One team set a global threshold at 0.8: auto-accept anything at or above. An audit revealed warranty_period fields averaged 0.88 confidence but had a 25% error rate. Other fields at similar confidence: 3% error rate. The model was overconfident specifically for warranty extractions.
The root cause: confidence calibration varies by field type. The same numeric score means different accuracy levels for different fields. A global threshold treats them equally, which means over-trusting some fields and under-trusting others.
Calibrate Before You Deploy
Before using confidence scores for routing:
- Create a labeled validation set with human-verified correct values
- Measure actual accuracy at each confidence level per field type
- Compare reported confidence to observed accuracy
- Set thresholds per field type based on the calibration data
There is no universal “0.8 is good enough” standard. Each model, field type, and document type needs its own validation. A model might be well-calibrated for invoice numbers (0.9 confidence → 91% accuracy) but poorly calibrated for warranty terms (0.9 confidence → 72% accuracy).
Calibrate Per Document Type Too
The same field name can have different reliability profiles across document types. total_amount extracted from a printed invoice (structured table) may be at 99% accuracy, while the same field from a handwritten receipt (variable format) may be at 82%. A single threshold for total_amount across all document types would be too loose for receipts or too strict for invoices.
The comprehensive approach: per-field-per-document-type thresholds, calibrated from labeled data, re-calibrated quarterly as document patterns evolve.
Routing With Business Impact
Not all uncertain fields are equally important.

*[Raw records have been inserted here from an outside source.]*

DFT results

MgPt5As in P4/mmm, magnesium-site cadmium (Cd(Mg)), sublattice concentration 1/4; hybrid DFT (HSE06) (remark: doubtful: it includes the strain energy of another functional's geometry); substitution energy E_sub 1.78 eV
ordered Mg0.25Zn0.75S in Cm, zinc-site mercury (Hg(Zn)) (site 1 of 3), sublattice concentration 1/12; DFT-PBEsol; substitution energy E_sub 1.33 eV
Ni3In in P63/mmc, indium-site gold (Au(In)), sublattice concentration 1/6; BEEF-vdW (remark: doubtful: it includes the strain energy of another functional's geometry); substitution energy E_sub 0.90 eV
NbW3S3Se5 in Pm, As substituting for S (site 2 of 3), 1 in 6; rev-vdW-DF2; substitution energy E_sub 2.20 eV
Computed values

* L12 Pd3Co, lattice parameters set to Pd3Ir values: PBE total magnetic moment per atom 0.8 μB per atom [experiment: unstrained Pd3Co (alloy, Fm-3m): saturation moment per atom = 0.85 μB (magnetic induction)]
* tetragonal Ru2CaSrO6 [I-42m], (001) in-plane biaxial strain of +1.2%: PBE total magnetic moment per atom 0.4 μB per atom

Simulation summary

* ordered In1.5Al0.5O3 (space group R3), +1.6% biaxial strain in the (0001) plane: DFT (PBEsol) energy relative to the unstrained cell 6.415 meV/atom, mean in-plane stress, positive in tension 5.725 GPa
* ordered Ge0.5Si0.5O2 (space group P21/c), +1% uniaxial strain along [010]: rigid-ion Morse (force field) energy relative to the unstrained cell 0.905 meV/atom, uniaxial stress, positive in tension 3.286 GPa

Computed values

## Ag2ClF2 (space group Fddd)
DFT-PBEsol results
electronic density of states near the Fermi level (within about 0.2 eV): 0.607 states/eV per atom

## AlHf3N2 (space group P6_3/mmc), neutral antisite hafnium on the aluminum sublattice, 48-atom supercell
hybrid DFT (HSE06) results
electronic density of states near the Fermi level (within about 0.4 eV): 0.226 states/eV per atom

## Mo6Ta5Zr(001) (space group Immm), 6.8 Å thick film
HSE03 results
calculated VBM–CBM gap: 0.00 eV

## Co2Ni3 (space group I4/mmm), (110) surface, 3.4 Å film
hybrid DFT (HSE06) results
calculated VBM–CBM gap: 0.00 eV

## Sb2SnTe4 (space group R-3m), gallium-for-tin substitution, with 14.3% gallium
r²SCAN+rVV10 results
unit-cell parameter a: 4.320 angstrom
lattice constant c: 41.83 angstrom
⟨d_NN⟩ (dopant site, 6-fold coordination): 3.056 angstrom
volume change per atom: -1.258 %

## SrPdIn (space group P31m)
DFT-PBEsol results
electronic density of states near the Fermi level (within about 0.4 eV): 0.557 states/eV per atom

## Al2Ir2La(100) (space group P4/nmm), 8.5 Å thick film
DFT (r2SCAN) results
WF: 3.97 eV

## Bi2O5Si (space group Cmc2_1)
DFT (r2SCAN) results
average volume per atom: 14.0 Å^3/atom

## CaInLaSn (space group F-43m), neutral antisite tin on the calcium sublattice, 32-atom supercell
r²SCAN+SOC results
electronic density of states near the Fermi level (within about 0.4 eV): 0.591 states/eV per atom

## FeSi(110) (space group Pm-3m), 5.8 Å thick film
rMS-RPBEl results
electronic density of states near the Fermi level (within about 0.2 eV): 0.601 states/eV per atom

## Co2Hf2Zn (space group Immm)
DFT-PBEsol results
formation energy: -0.39 eV atom⁻¹

## A15 W, calcium substitutional (12-fold site), 1 of 32 replaced
DFT (r2SCAN) results
energy of substitution: 5.04 eV

## C2Ge5Si6Sn (space group P1)
DFT (r2SCAN) results
electronic density of states near the Fermi level (within about 0.4 eV): 0.084 states/eV per atom

## Hf3Ru4Fe (space group P4/mmm), neutral Hf vacancy (8-fold site), 32-atom cell, from the pure elements
DFT-PBEsol results
formation energy: 5.12 eV

## Se4VY (space group I4_1/a)
TM results
calculated VBM–CBM gap: 0.27 eV

## AlNbRu2 (space group Fm-3m), calcium-for-niobium substitution, 1 of 8 replaced
DFT-PBEsol results
energy of substitution: 2.88 eV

A billing extraction might report low confidence on both the refund amount (0.62) and a formatting note (0.58). The refund amount directly affects a financial transaction. The formatting note is informational.

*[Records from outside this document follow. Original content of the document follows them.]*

DFT-r2SCAN run on nickel platinum silicide Ni₂PtSi [I4/mcm] finished: interband ε2 (3 eV) = 13, interband ε2 (5 eV) = 8.5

First-principles data

Task: estimate the TASK result for Cs₂MoOF₅ (I4mm) (remark: doubtful).
Answer: electron effective mass 8.75 m_0

Task: estimate the r2SCAN meta-GGA result for CaLu2Ru (P4/mmm) (on the lattice of CaY2Ru).
Answer: average nearest-neighbor distance ⟨dNN⟩ 3.044 angstrom and ⟨d⟩ from the Lu site to its 9 NNs 3.178 angstrom

Q: What does HSE06 hybrid DFT give for Mg6SeTe5 (R3) (+2% biaxial strain in the (10-10) plane)?
A: The frequency of the lowest Γ-point optical mode (negative values denote imaginary frequencies) is 44.23 cm⁻¹.

Q: What does DFT-LDA give for LuAlCO (R3̄m)?
A: The harmonic average of the effective mass of holes over crystal directions is 0.400 m_0.

Task: estimate the HSE06 hybrid DFT result for BaMg₃Te₄ (P4/mmm).
Answer: calculated Eg (direct) 1.112 eV

Task: estimate the PET-MAD-S 1.6 (machine-learned potential) result for PbZn₄S₄Te (R3m) (on the lattice of CdZn4S4Te) (remark: without LO-TO splitting).
Answer: highest-frequency Γ mode without LO–TO splitting 365 cm⁻¹

Q: What does GGA-PBEsol give for ordered Cs₀.₅Na₀.₅Cl (P4/nmm)?
A: The E_f is -1.89 eV atom⁻¹.

Q: What does HSE06 hybrid DFT give for SrLaAl₂Si₂ (P3̄m1)?
A: The electronic density of states near the Fermi level (within about 0.2 eV) is 0.381 states/eV per atom, the VRH shear modulus G is 51.55 GPa, the Young's modulus E in the Hill approximation is 122.9 GPa, the elastic constant C11 is 165.9 GPa, the elastic constant C12 is 44.84 GPa and the elastic constant C13 is 32.67 GPa.

Q: What does PET-MAD-S 1.6+D3(BJ) (machine-learned potential) give for InSiS₃ (P3̄1m) (remark: without LO-TO splitting)?
A: The highest-frequency Γ mode without LO–TO splitting is 611 cm⁻¹.

Task: estimate the r2SCAN meta-GGA result for VGe₂ (vanadium digermanide) (I4/mmm).
Answer: volume per atom 14.5 Å³/atom

Task: estimate the G0W0+BSE result for SrCaTi₂SnO₈ (Cm).
Answer: exciton binding energy (lowest direct state) 1.115 eV, energy of the lowest optically active exciton 4.359 eV and refractive index at λ = 589 nm from the Bethe–Salpeter equation 2.066

Task: estimate the PBEsol+D3(BJ) result for AuNO₂F₆ (P2/m).
Answer: volume per atom 12.6 Å³/atom

Q: What does PBEsol+SOC give for V₃In (Pm3̄n)?
A: The net magnetization is 0.18 μ_B/atom.

Task: estimate the r2SCAN meta-GGA result for In₃SeS (P2/m).
Answer: E_f -0.49 eV atom⁻¹

Task: estimate the Stillinger-Weber (force field) result for Cd3HgS4 (P-43m).
Answer: alloy formation enthalpy from the F4̄3m parent compounds CdS and HgS 0.048 meV/atom

Task: estimate the WC result for Ni₃Ge (P6₃/mmc) (on the lattice of Ni3Sn).
Answer: electronic density of states near the Fermi level (within about 0.2 eV) 0.851 states/eV per atom

Q: What does r2SCAN meta-GGA give for CaHfGeO₅ (C2/c) (remark: doubtful)?
A: The harmonic average of the effective mass of holes over crystal directions is 0.893 m_0.

Task: estimate the r2SCAN meta-GGA result for C40 chromium disilicide (P6₂22) (-1.2% uniaxial strain along [0001]).
Answer: strain energy 2.206 meV/atom and uniaxial tensile stress (negative in compression) -5.136 GPa

Task: estimate the GGA-PBEsol result for PdAl (Pmmn).
Answer: frequency of the lowest Γ-point optical mode (negative values denote imaginary frequencies) 95.76 cm⁻¹

Q: What does HSE06 hybrid DFT give for K₂PdTe₂ (Immm)?
A: The calculated energy gap is 0.91 eV.

Q: What does MEAM (force field) give for L12 TiPd₃ (-1.5% uniaxial strain along [111])?
A: The frequency of the lowest Γ-point optical mode (negative values denote imaginary frequencies) is 132.7 cm⁻¹.

Task: estimate the WC result for MgZr2Ga (P4/mmm).
Answer: electronic density of states near the Fermi level (within about 0.2 eV) 0.800 states/eV per atom

Q: What does PET-OMAD-S (machine-learned potential) give for Ag₂Al₂Se₃Te (C2) (-2% biaxial strain in the (001) plane)?
A: The volume per atom is 25.0 Å³/atom.

Q: What does HSE06 hybrid DFT give for rock-salt TiC (Fm-3m)?
A: The calculated energy gap is 0.00 eV.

Field-level routing can incorporate business impact alongside confidence:
- High impact + low confidence → priority human review (refund amounts, contract terms)
- Low impact + low confidence → standard review queue (internal codes, formatting notes)
- High impact + high confidence → auto-accept with audit sampling
- Low impact + high confidence → auto-accept
This allocates scarce reviewer time to the fields where errors have the largest consequences, not just the fields where the model is most uncertain.
What Field-Level Routing Replaces
| Approach | Review trigger | Reviewer effort | Error catch |
|---|---|---|---|
| Review everything | Always | Very high | ~100% |
| Document-level routing | Any field uncertain | High (40% of docs) | ~95% |
| Field-level routing | Specific field uncertain | Low (12% of fields) | ~93% |
| No review | Never | Zero | Variable |
Field-level routing sits at the efficient frontier: near-document-level error detection at a fraction of the workload. The 2% catch rate difference between document-level and field-level routing represents fields that were uncertain but happened to be correct — the model was unsure but got it right. The 69% workload reduction more than compensates.
One-liner: Output a confidence score with every extracted field, calibrate thresholds per field type, and route only the uncertain fields to human review — the certain ones do not need human eyes.